February 7, 2012 12:00 PM - 1:30 PM

Availability

RSVP

By Invitation Only.

RSVP required by 5PM February 06.

Location

CISAC Conference Room

About the topic: A major challenge faced by President Obama is how to modernize the system of global governance to adapt to the rising influence of emerging powers and to more effectively address new, cross-cutting challenges. The Obama Administration has pursued a variety of strategies in this respect from the reform of existing institutions to the creation of new multilateral processes and mechanisms. How effectively these efforts are working - and to what extent these institutions actually change the behavior of states - remains an open question. Drawing on his experiences at the National Security Council, Weinstein will discuss the Obama Administration's approach to global governance, and in particular the efforts of the Administration to shape a more effective anti-corruption regime internationally, through the G-20 and the creation of the Open Government Partnership.

 

About the Speaker: Jeremy Weinstein is Associate Professor of Political Science and Senior Fellow at FSI.  He serves as director of the Center for African Studies, and is an affiliated faculty member at CDDRL and CISAC.  He is also a non-resident fellow at the Center for Global Development in Washington, D.C.
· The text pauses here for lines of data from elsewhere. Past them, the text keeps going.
DFT results

Crystal	Space group	System	Theory	Height of occupied surface states above the valence-band maximum (VBM) [eV]	Mean in-plane tensile surface stress [N/m]
CaB$_2$C$_2$ (101)	I4/mcm, #140	top layer B, then C	r2SCAN	0.11	-0.2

amorphous InGaZnO$_4$, Zn atom (bonded to 4 O at 1.91 to 2.14 Å), undefected host, quenched structure no. 1 by r2SCAN with semicore states (remark: such values missed their lab check; a learned potential made the glass) => C_Q(⁶⁷Zn) 25.3 MHz
a-InGaZnO (In:Ga:Zn = 5:1:6), Zn atom (bonded to 4 O; 3.71 Å from the defect) at an O vacancy (charge +2; the missing O was bonded to 2 In and 1 Ga; nearest metals In at 2.2 Å, Ga at 2.5 Å, Zn at 3.2 Å, Zn at 3.3 Å and In at 3.3 Å) by r2SCAN (remark: such values missed their lab check; a learned potential made the glass; includes a lasting rearrangement of the glass) => C_Q(⁶⁷Zn) 22.0 MHz, asymmetry parameter of the nuclear quadrupole interaction 0.05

Ga4As3Sb (No. 115)
functional: MS1
cell volume per atom: 24.6 A^3/atom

First-principles data

compound, symmetry, system, functional, remark, result, lab value
Bi3S3O2, I4/mmm, "+2.4% biaxial strain in the (001) plane, other dimensions held", HSE06+D3(BJ), -, "calculated smallest direct gap 0.854 eV; energy relative to the unstrained cell 16.75 meV/atom; mean in-plane stress, positive in tension 5.342 GPa", -
S₂TeZn₃, #24, -, DFT (LDA), -, volume 19.4 Å³ per atom, -
AgCdCl₃, #162, -, r2SCAN+D4, doubtful, hole mass (harmonic mean over directions) 1.500 m_e, -
MgC₂ (magnesium acetylide), #136, -, DFT-r2SCAN, without LO-TO splitting, highest zone-center phonon frequency 1978 cm⁻¹, -
CdMg₂Te₆Zn₃, #156, +1.6% biaxial strain in the (0001) plane, DFT-PBEsol, -, "energy relative to the unstrained cell 3.752 meV/atom; mean in-plane stress, positive in tension 1.204 GPa", -
Al₄Nb₂Y, #139, -, LDA (VWN), -, density of states within about 0.2 eV of the Fermi level 0.568 states/eV per atom, -
HgI2, Cmc21, at 0.5 GPa, HSE06+D3, -, lattice constant a 4.654 Å; lattice constant b 7.550 Å; lattice constant c 13.77 Å; density 6.238 g/cm³; mean distance to the nearest neighbour 2.637 Å; shortest distance from I to its first shell of neighbours 2.636 Å, "HgI2 (Cmc21): a = 4.734, b = 7.408, c = 13.943 Å (diffraction, on the paper's own axes); HgI2 (β (yellow, orthorhombic), Cmc21) at ambient pressure: density = 6.094 g/cm³"
SrSiF₆ (strontium fluorosilicate), #225, on the lattice of SrTiF6, B3LYP, -, calculated smallest direct gap 8.860 eV, -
| Crystal | Symmetry | System | Functional | Average DOS within approximately ±0.4 eV of the Fermi level [states/eV per atom] |
|---|---|---|---|---|
| TiWCoPt | Pmmm | neutral V_Ti defect, supercell of 32 atoms | HSE06 | 0.656 |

Q: What does PBEsol+SOC give for Pt₅AgSi (platinum silver silicide) (space group P4/mmm)?
A: The electron-phonon coupling strength is 0.28, the Σλ_ν/λ for the three lowest phonon branches (ν = 1–3) is 29 %, the superconducting transition temperature is 0.00 K, the anisotropic superconducting transition temperature is 0.00 K, the γ (with electron-phonon mass enhancement) is 13 mJ/(K² mol of formula units) and the density of states at the Fermi level for both spins is 0.60 per eV per atom.

Task: estimate the PBEsol+SOC result for the Sr-Y-Sn compound SrYSn₆ (space group P4/mmm).
Answer: electron-phonon coupling strength 0.71, Σλ_ν/λ for the three lowest phonon branches (ν = 1–3) 22 %, superconducting transition temperature 2.6 K, anisotropic superconducting transition temperature 2.6 K, T_c^McMillan 2.8 K and Allen-Dynes superconducting critical temperature 2.9 K

Q: What does PBEsol+SOC give for Zr₅Sb₃As (space group P6₃/mcm)?
A: The electron-phonon coupling strength is 0.56, the Σλ_ν/λ for the three lowest phonon branches (ν = 1–3) is 10 %, the superconducting transition temperature is 2.0 K, the anisotropic superconducting transition temperature is 2.2 K, the T_c^McMillan is 2.3 K and the Allen-Dynes superconducting critical temperature is 2.3 K.

Task: estimate the PBEsol+SOC result for WCoP₂ (tungsten cobalt phosphide) (space group P6₃/mmc).
Answer: electron-phonon coupling strength 0.45, Σλ_ν/λ for the three lowest phonon branches (ν = 1–3) 37 %, superconducting transition temperature 0.84 K, anisotropic superconducting transition temperature 1.0 K, T_c^McMillan 0.99 K and Allen-Dynes superconducting critical temperature 1.0 K

Q: What does PBEsol+SOC give for BaPtSi3 (space group I4mm)?
A: The electron-phonon coupling strength is 0.46, the Σλ_ν/λ for the three lowest phonon branches (ν = 1–3) is 20 %, the superconducting transition temperature is 0.96 K, the anisotropic superconducting transition temperature is 1.1 K, the T_c^McMillan is 1.1 K and the Allen-Dynes superconducting critical temperature is 1.2 K.
When BaPtSi3 (I4mm) is measured, the electron–phonon coupling constant is 0.5 (BaNiSn3 type) and the superconducting temperature is 2.25 K (on a polycrystal).

Q: What does r²SCAN give for RuPdP (space group F-43m)?
A: The electron-phonon coupling strength is 0.20, the Σλ_ν/λ for the three lowest phonon branches (ν = 1–3) is 54 %, the superconducting transition temperature is 0.00 K, the anisotropic superconducting transition temperature is 0.00 K, the γ (with electron-phonon mass enhancement) is 3.1 mJ/(K² mol of formula units) and the density of states at the Fermi level for both spins is 0.37 per eV per atom.

Q: What does r²SCAN give for Mo₄Ni₂C (molybdenum nickel carbide) (space group Fd3̄m)?
A: The electron-phonon coupling strength is 0.60, the Σλ_ν/λ for the three lowest phonon branches (ν = 1–3) is 4 %, the superconducting transition temperature is 3.6 K, the anisotropic superconducting transition temperature is 3.8 K, the T_c^McMillan is 3.9 K and the Allen-Dynes superconducting critical temperature is 4.1 K.

Task: estimate the PBEsol+SOC result for the La-Sn compound LaSn (space group Cmcm).
Answer: electron-phonon coupling strength 0.30, Σλ_ν/λ for the three lowest phonon branches (ν = 1–3) 39 %, superconducting transition temperature 0.00 K, anisotropic superconducting transition temperature 0.00 K, γ (with electron-phonon mass enhancement) 4.8 mJ/(K² mol of formula units) and density of states at the Fermi level for both spins 0.78 per eV per atom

Calculated properties

## C6H10O6 (space group C2)
HSE06+D3 results
remark: doubtful
hole conductivity effective mass (directional harmonic mean): 3.500 m0

## SO3 (space group P21/c), +2% isotropic strain within the (001) plane
r2SCAN+D3(BJ) results
median optical excitation energy: 11.56 eV
ΔE vs. the undeformed cell: 0.780 meV atom⁻¹
avg. in-plane stress (+ = tension): 0.978 GPa

## Fe7Co3PdNi3 (space group P4mm)
HISS results
magnetization M: 2.14 μB/atom

## Sr2Pd3CuBi4 (space group P-4m2), uniaxially strained by -0.8% along [100]
optB86b-vdW results
density of states within about 0.2 eV of the Fermi energy: 0.451 states/eV per atom

## YLuIn2O6 (space group P-3m1)
hybrid DFT (HSE06) results
ρ: 7.005 g/cm³
nearest-neighbor distance averaged over all atoms: 2.142 Å
a: 3.610 Å
lattice constant c: 12.38 Å
mean bond length between the In site and its 5 nearest neighbours: 2.098 Å

## LaCdIn2Al4 (space group P4/mmm), uniaxially strained by +3% along [110]
mBEEF results
volume per atom: 23.2 Å³/atom

## CdTe
DFT-PBEsol results
volume per atom: 34.2 Å³/atom
experiment: volume 34.01 Å³/atom (diffraction)

## VNi2Al (space group P4/mmm), +1% isotropic strain within the (001) plane
MS-PBEl results
density of states within about 0.2 eV of the Fermi energy: 0.908 states/eV per atom
Fermi-surface average of vF: 3.242 10⁵ m/s
ΔE vs. the undeformed cell: 1.074 meV atom⁻¹
avg. in-plane stress (+ = tension): 0.923 GPa

## Mg2PbH6 (space group P-31m)
hybrid DFT (HSE06) results
calculated bandgap energy: 1.42 eV

## Pd6Cu2B (space group Fm-3m), +1% isotropic strain within the (001) plane
OFR2 results
density of states within about 0.2 eV of the Fermi energy: 0.579 states/eV per atom

## La2OS2 (space group P4/nmm)
vdW-DF-C09 results
calculated bandgap energy: 0.00 eV

## Hf3ZrBi2As2 (space group P3m1)
PET-OMAD-S (machine-learned potential) results
C44: 98.10 GPa
Hill-averaged Poisson ratio: 0.284
isotropic aggregate VP: 4.012 km s⁻¹
vt (polycrystal): 2.203 km s⁻¹
θD from elastic constants: 260.8 K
At the r2SCAN level, Na4PbO3 [Cc, no. 9] shows a mean distance from the Pb site to its 3 nearest neighbours of 2.156 Å.

At the PBE level, BaAl2PbO6 [R32, no. 155] (remark: doubtful) shows a mean distance from the Pb site to its 3 nearest neighbours of 2.233 Å.

According to r2SCAN, a nanosheet of lead monoxide (PbO) (on the lattice of SnO) (remark: doubtful: two programs disagree under PBEsol) has a mean distance from the Pb site to its 3 nearest neighbours of 2.240 Å.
compound  symmetry  functional  result
Y3Ru2Ge7  Cmmm  r2SCAN  mean Bader charge (Y) 1.70 e; mean Bader charge (Ru) -0.95 e; mean Bader charge (Ge) -0.46 e
TaCrP4  Cm  r2SCAN  sizes of spin moments (with spin-orbit coupling, Cr) 1.50 μB
Cr2Ni5Ir2  P-1  r2SCAN  states at the Fermi level per eV per atom of its element (Cr 3d) 0.79; states at the Fermi level per eV per atom of its element (Ni 3d) 0.95; states at the Fermi level per eV per atom of its element (Ir 5d) 0.98
CaTaAs2  R-3m  r2SCAN  states at the Fermi level 0.49 per eV per atom
La2CoGaBi  P4/mmm  r2SCAN+rVV10  colour CIELAB (L*) 76; colour CIELAB (a*) 2; colour CIELAB (b*) 1; colour CIELAB (C*) 2
Sc4NiAl12  Im-3m  r2SCAN  nearest neighbours (Ni–Al) 2.33 Å; nearest neighbours (Al–Al) 2.76 Å; nearest neighbours (Sc–Al) 2.93 Å
V6Mo5Fe  Immm  r2SCAN  electrons per atom (filled shells, V 3d) 3.9; band centre from the Fermi level (filled shells, V 3d) -1.76 eV; electrons per atom (filled shells, Mo 4d) 5.4; band centre from the Fermi level (filled shells, Mo 4d) -2.27 eV; electrons per atom (filled shells, Fe 3d) 6.7; band centre from the Fermi level (filled shells, Fe 3d) -2.40 eV
KGdCuO3  C2/m  r2SCAN+U  largest spin moment within a sphere 6.86 μB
Computed values

We ran DFT-r2SCAN on Rh2In9 (P21/c) and found that its average interband ε2 from 800 to 2500 nm is 55.0, its average C_abs/V of a small sphere in water (λ = 700–1350 nm) is 3.2 μm² per μm³ and its average C_abs/V of a small sphere in water (λ = 400–700 nm) is 10.4 μm² per μm³. When Li2PdBi (F-43m) is calculated with r2SCAN, from the optical spectrum, the free-carrier plasma energy is 5.87 eV.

First-principles data

1. orthorhombic antimony trisulfide, nickel substituting for antimony (Ni$_\text{Sb}$) (5-fold site), 1 of 16 replaced: r2SCAN+rVV10 substitution energy 0.90 eV
2. Nb$_5$Te$_4$ (I4/m, No. 87), yttrium substituting for niobium (Y$_\text{Nb}$) (7-fold site), 1 of 15 replaced: MACE-MPA-0 (machine-learned potential) substitution energy -0.80 eV
3. H$_4$CdCN$_2$OCl$_2$ (P-1, No. 2), selenium substituting for chlorine (Se$_\text{Cl}$) (2-fold site), 1 of 8 replaced: MACE-MPA-0 (machine-learned potential) (remark: doubtful: it includes the strain energy of another functional's geometry) substitution energy 2.07 eV
4. Mg$_3$VRh$_4$ (R-3m, No. 166), iron substituting for rhodium (Fe$_\text{Rh}$) (next to 7 Mg, 6 Rh and 1 V), 1 of 16 replaced: GGA-PBEsol substitution energy 1.63 eV
5. arsenic pentasulfide (C2/c, No. 15), iodine substituting for sulfur (I$_\text{S}$) (site 2 of 3), 1 of 20 replaced: r2SCAN+D3(BJ) substitution energy 0.33 eV
6. Rb$_2$NiAs$_2$ (C2/c, No. 15), cobalt substituting for nickel (Co$_\text{Ni}$), 1 of 6 replaced: MACE-MPA-0 (machine-learned potential) substitution energy 0.63 eV
7. Hf$_3$C$_2$Sn (P6$_3$/mmc, No. 194), aluminum substituting for tin (Al$_\text{Sn}$), 1 of 6 replaced: SevenNet-l3i5 (machine-learned potential) substitution energy 0.30 eV
8. PbGeTeO$_6$ (P312, No. 149), vanadium substituting for tellurium, 1 of 6 replaced: r²SCAN (remark: doubtful) substitution energy -2.99 eV
9. AlB2-type scandium diboride, fluorine substituting for boron (F$_\text{B}$), 1 of 16 replaced: r²SCAN substitution energy -0.15 eV
10. Zr$_5$Ge$_3$N (P6$_3$/mcm, No. 193), carbon substituting for nitrogen (C$_\text{N}$), 1 of 4 replaced: r2SCAN+SOC (remark: doubtful: it includes the strain energy of another functional's geometry) substitution energy 1.88 eV
11. Sn2GeSi (Pm), Bi substituting for Sn (site 4 of 6), 1 in 12: HSE (remark: doubtful: it includes the strain energy of another functional's geometry) substitution energy 0.83 eV
12. CaSi$_3$ (I4/mmm, No. 139), aluminum substituting for silicon (Al$_\text{Si}$) (site 2 of 2), 1 of 48 replaced: LDA (remark: doubtful: it includes the strain energy of another functional's geometry) substitution energy -0.07 eV
13. B2 cobalt aluminide (Pm-3m, No. 221), indium substituting for aluminum (In$_\text{Al}$), 1 of 16 replaced: r²SCAN substitution energy 2.27 eV
14. HfAuIn (P-6m2, No. 187), aluminum substituting for indium (Al$_\text{In}$), 1 of 12 replaced: TM (remark: doubtful: it includes the strain energy of another functional's geometry) substitution energy -0.53 eV
15. RaAs3 (C2/m), Rb substituting for Ra, 1 in 8: HSE (remark: doubtful: it includes the strain energy of another functional's geometry) substitution energy 1.60 eV
16. TaZn3 (P63/mmc), Nb substituting for Ta (site 2 of 2), 1 in 12: GGA-PBEsol substitution energy -0.37 eV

Task: estimate the PBE result for the (11-20) surface of YAlN2 (R3m) (3.4 Å film).
Answer: mean distance to the nearest neighbour 1.900 Å, distance between the film's outermost nuclei 1.947 Å and shortest distance between two atoms 1.819 Å

Task: estimate the PBE result for the (112̄0) surface plane of hcp elemental silver (P6₃/mmc) (7.3 Å film).
Answer: mean distance to the nearest neighbour 2.836 Å, distance between the film's outermost nuclei 5.648 Å and shortest distance between two atoms 2.824 Å

Q: What does PBE+D3(BJ) give for a nanosheet of trigonal SnSSe (P3m1) (2 layers)?
A: The mean distance to the nearest neighbour is 2.639 Å, the height between the outermost atoms is 9.093 Å and the mean spacing of the layers is 6.065 Å.

Q: What does PBE give for the (11-20) surface of YScO3 (P3m1) (7.1 Å film)?
A: The mean distance to the nearest neighbour is 2.070 Å, the distance between the film's outermost nuclei is 5.634 Å and the shortest distance between two atoms is 2.004 Å.

Q: What does PBEsol give for the (001) surface plane of tetragonal Pd₄Se (P4̄2₁c) (8.5 Å film)?
A: The mean distance to the nearest neighbour is 2.445 Å, the distance between the film's outermost nuclei is 6.943 Å and the shortest distance between two atoms is 2.419 Å.

Q: What does PBE+D3(BJ) give for a nanosheet of monoclinic SnTaS₃Se (Pm) (1 layer)?
A: The mean distance to the nearest neighbour is 2.492 Å, the height between the outermost atoms is 3.002 Å, the lattice constant a is 3.578 Å and the lattice constant b is 6.537 Å.

Task: estimate the PBE result for the (110) surface plane of monoclinic Sn₄Ni₃ (C2/m) (7.8 Å film).
Answer: mean distance to the nearest neighbour 2.558 Å, distance between the film's outermost nuclei 7.012 Å and shortest distance between two atoms 2.520 Å

Q: What does PBEsol give for the (112̄0) surface plane of rhombohedral Mg₂SSe (R3̄m) (5.6 Å film)?
A: The mean distance to the nearest neighbour is 2.577 Å, the distance between the film's outermost nuclei is 3.957 Å and the shortest distance between two atoms is 2.510 Å.

Task: estimate the PBEsol result for the (001) surface of RuNi2Cu2 (C2/m) (8.1 Å film).
Answer: mean distance to the nearest neighbour 2.444 Å, distance between the film's outermost nuclei 7.148 Å and shortest distance between two atoms 2.424 Å

Task: estimate the LDA result for the (010) surface of GaAl3As3Sb (Cm) (4.1 Å film).
Answer: mean distance to the nearest neighbour 2.412 Å, distance between the film's outermost nuclei 3.041 Å and shortest distance between two atoms 2.383 Å

Task: estimate the PBEsol result for the (001) surface plane of B20 nickel monosilicide (P2₁3) (8.9 Å film).
Answer: mean distance to the nearest neighbour 2.310 Å, distance between the film's outermost nuclei 7.634 Å and shortest distance between two atoms 2.256 Å

Q: What does PBEsol give for the (100) surface of Cu2Sb-type MnAlGe (P4/nmm) (7.7 Å film)?
A: The mean distance to the nearest neighbour is 2.478 Å, the distance between the film's outermost nuclei is 6.095 Å and the shortest distance between two atoms is 2.440 Å.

Computed values

formula & functional & valence band offset ΔE_v (positive if lower in Zn3Mo2O9) [eV] & conduction band offset ΔE_c (positive if lower in Zn3Mo2O9) [eV] \\
\hline
P212121 Ag2GeO3(001) on P21/m Zn3Mo2O9(10-2) & r²SCAN+rVV10 with HSE06 band edges & 1.33 & -1.83 \\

First-principles data

formula & symmetry & theory & remark & result \\
\hline
Cl₃FPt₂Te₂ & P1 & GAM & - & hole mass (harmonic mean over directions) 1.308 m_e \\
AuLaMgSb₂ & P3m1 & AM05 & - & hole mass (harmonic mean over directions) 0.135 m_e \\
CsSiTe₃ & P1̄ & r2SCAN-L & doubtful & hole mass (harmonic mean over directions) 1.060 m_e \\
ZnSnF6 & Fm-3m & LAK & doubtful & hole mass (harmonic mean over directions) 1.292 m_e \\
GaInSe₃TeZn & P1 & DFT (PBEsol) & - & hole mass (harmonic mean over directions) 0.231 m_e; shear modulus (Hill average) 19.93 GPa; Young's modulus (Hill average) 50.35 GPa; Poisson's ratio (Hill average) 0.263; longitudinal speed of sound in a polycrystal 3.378 km/s; transverse speed of sound in a polycrystal 1.915 km/s \\
Ag₄Br₅Na & I4/mmm & DFT (PBEsol) & - & hole mass (harmonic mean over directions) 0.642 m_e; shear modulus (Hill average) 11.14 GPa; Young's modulus (Hill average) 30.83 GPa; elastic constant C11 57.16 GPa; elastic constant C12 41.69 GPa \\
O₈P₂SrZr & C2/m & HSE06 hybrid DFT & doubtful & hole mass (harmonic mean over directions) 4.848 m_e \\
Bi₂CaO₆Zr & R3̄ & vdW-DF-cx+U+SOC & - & hole mass (harmonic mean over directions) 1.423 m_e \\
CdNa₂O₄Pb & I4̄2m & DFT (PBEsol) & doubtful & hole mass (harmonic mean over directions) 0.908 m_e \\
HfPtSe₆Ti & P312 & r2SCAN meta-GGA & - & hole mass (harmonic mean over directions) 0.348 m_e \\
SSeTe₂W₂ & P1 & HSE06+D3(BJ) & - & hole mass (harmonic mean over directions) 0.979 m_e; shear modulus (Hill average) 45.91 GPa; Young's modulus (Hill average) 110.8 GPa; highest zone-centre vibration of the computed cell 397.0 cm⁻¹; energy of mixing from WSeTe and WSTe in the Pm structure 3.790 meV/atom; Poisson's ratio (Hill average) 0.207 \\
As₂CsRbZn₂ & P3̄m1 & DFT-LDA & - & hole mass (harmonic mean over directions) 0.077 m_e; shear modulus (Hill average) 25.37 GPa; Young's modulus (Hill average) 62.25 GPa; elastic constant C11 99.48 GPa; elastic constant C12 30.86 GPa \\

DFT results

## CrSI (space group Pmmn)
r2SCAN meta-GGA results
calculated band gap: 0.80 eV

## hexagonal CaCd4O5 (space group P-6m2)
HSE06 hybrid DFT results
calculated band gap: 1.28 eV

## tetragonal Ni2Pt (space group I41/amd)
r2SCAN meta-GGA results
calculated band gap: 0.00 eV

## monoclinic Ca8Zn7SnO16 (space group Cm)
DD-r²SCANH with spin-orbit coupling results
calculated band gap: 2.94 eV

## orthorhombic Y2Te5 (space group Cmcm)
r2SCAN meta-GGA results
calculated band gap: 0.00 eV

## CuSbS3 (space group R-3)
DD-RSH-CAM with spin-orbit coupling results
calculated band gap: 1.10 eV

## ZrSi2-type LuGe2
r2SCAN meta-GGA results
calculated band gap: 0.00 eV
measured: band gap 0 eV (ZrSi2 type, a metal, no gap)

## monoclinic Ca7Sc16TiSe32 (space group C2/m)
HSEsol results
calculated band gap: 1.00 eV

## tetragonal AgZnGaTe3 (space group P-4)
r²SCAN+rVV10 results
calculated band gap: 0.72 eV

## rhombohedral Sc24In7GaS48 (space group R3)
r²SCANh results
calculated band gap: 2.27 eV

## 211 MAX phase Hf2AlC
DFT (PBEsol) results
calculated band gap: 0.00 eV

## tetragonal ordered Ge0.75Si0.25 (space group P-4m2)
HSE06 hybrid DFT results
calculated band gap: 0.91 eV

## orthorhombic elemental iodine
HSE06 hybrid DFT results
calculated band gap: 1.67 eV
measured: band gap 1.3 eV

## TlYTe4 (space group P4/nbm)
HSE06 hybrid DFT results
calculated band gap: 0.54 eV

## Mg3ZnS4 (space group P-43m)
HSE06 hybrid DFT results
calculated band gap: 4.14 eV

## tetragonal MgSb2O6 (magnesium antimonate) (space group P42/mnm)
HSE06 hybrid DFT results
calculated band gap: 3.27 eV
measured: optical gap 4.3 eV (powder, optical)

## tetragonal Tl24Hg7BeBr40 (space group I-4m2)
HSEsol results
calculated band gap: 2.75 eV

## cubic ordered Mg0.25Zn0.75S (space group P-43m)
r²SCAN+rVV10 results
calculated band gap: 2.94 eV
measured: Mg0.25Zn0.75S (alloy, P63mc): band gap 3.95 eV (film, 300 K, optical transmission)

## CsThSe2 (space group P63/mmc)
HSE06 hybrid DFT results
calculated band gap: 0.00 eV

## tetradymite (Bi2Te2S) (space group R-3m)
HSE06 hybrid DFT results
calculated band gap: 0.63 eV
measured: band gap 0.22 eV (polycrystal, from the Seebeck coefficient against temperature)

## Mg8Cd15ZnS24 (space group P1)
r²SCANh results
calculated band gap: 3.05 eV

## orthorhombic ordered ZnTe0.25Se0.75 (space group Pmm2)
HSE06 with spin-orbit coupling results
calculated band gap: 1.89 eV

## rhombohedral Pb4Hf3TeO13 (space group R3m)
DD-r²SCANH with spin-orbit coupling results
calculated band gap: 2.95 eV

## rhombohedral Li2HfWO6 (space group R3)
HSE06 hybrid DFT results
calculated band gap: 4.74 eV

{"compound": "K2TlCl3", "space_group": "Immm", "method": "HSE", "V/N [Å^3/atom]": 32.8}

VNiSi (F-43m), (110) surface, 3.9 Å film
functional: PBE
remark: doubtful
mean density of states in a window of roughly ±0.2 eV centred on EF: 0.393 states/eV per atom
spin polarization near the Fermi level: 63.02 %

B₂CoFe₃ (Fmm2), (110) surface plane, 8.8 Å film
functional: LDA
magnetization M: 1.00 μ_B/atom

Sn₄P₃ (tetratin triphosphide) (R3̄m)
functional: PBE
cell volume per atom: 23.9 A^3/atom

ordered Mg₀.₅Zn₀.₅Se (P3m1), chlorine replacing selenium (next to 1 Mg and 3 Zn), 1 in 18
functional: r²SCAN
remark: doubtful
substitution energy E_sub: 1.26 eV

BrCo₂P (P6̄m2), (112̄0) surface plane, 8.1 Å film
functional: PBE
mean density of states in a window of roughly ±0.2 eV centred on EF: 0.805 states/eV per atom

In₃PSb₂ (P3m1), tellurium replacing antimony (site 1 of 2), 1 in 8
functional: PBE+SOC
mean density of states in a window of roughly ±0.4 eV centred on EF: 0.129 states/eV per atom

ordered W₀.₇₅Mo₀.₂₅Si₂ (P2/m), arsenic replacing silicon (site 1 of 4), 6.25% As
functional: PBEsol
mean density of states in a window of roughly ±0.4 eV centred on EF: 0.180 states/eV per atom

MgS (magnesium sulfide), slab cut parallel to the (001) plane, about 10 Å thick, with Sn for the outermost Mg
functional: r²SCAN
valence band maximum below the vacuum level: 4.51 eV

AlAsGa₃In₂Sb₅ (Cm)
functional: PET-OMat-S (machine-learned potential)
cell volume per atom: 31.1 A^3/atom

PdSn₄ (Ccce)
functional: PBE
mean density of states in a window of roughly ±0.4 eV centred on EF: 0.415 states/eV per atom

AlAsIn₂Sb₂ (P3m1), (112̄0) surface plane, 4.4 Å film
functional: PBE
remark: doubtful: it includes the strain energy of another functional's geometry
E_surf: 0.31 J/m2

beta1-NiZn (P4/mmm), (110) surface plane, 9.4 Å film
functional: SevenNet-0 (machine-learned potential)
E_surf: 1.41 J/m2

Li2PdO2 (Immm)
functional: PBE
cell volume per atom: 10.8 A^3/atom
observed: volume = 10.41 Å³/atom (diffraction)

CSi₃ (Imm2)
functional: Tersoff (force field)
cell volume per atom: 14.5 A^3/atom

tetragonal hafnium oxide, (100) surface plane, 7.1 Å film
functional: revPBE
valence band maximum below the vacuum level: 5.88 eV

PtS₂Se₂Sn (Pm), ultrathin sheet, 2 layers
functional: PBE+D3(BJ)
remark: doubtful
effective mass of electrons: 1.04 m_0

From 2009 to 2011 he served as Director for Development and Democracy on the National Security Council staff at the White House.  He played a key role in the National Security Council’s work on global development, democracy and human rights, and anti-corruption.  Among other issues, he also was centrally involved in the development of President Obama’s Policy Directive on Global Development and associated efforts to reform and strengthen USAID, promote economic growth, and increase the effectiveness of U.S. foreign assistance; led efforts to develop a robust international anti-corruption agenda, including the creation of the G-20 Action Plan on Anti-Corruption, the Open Government Partnership, and played a significant role in developing the Administration’s policy in response to the Arab Spring, including focused work on Egypt, Tunisia, Bahrain, Syria, Yemen, and others.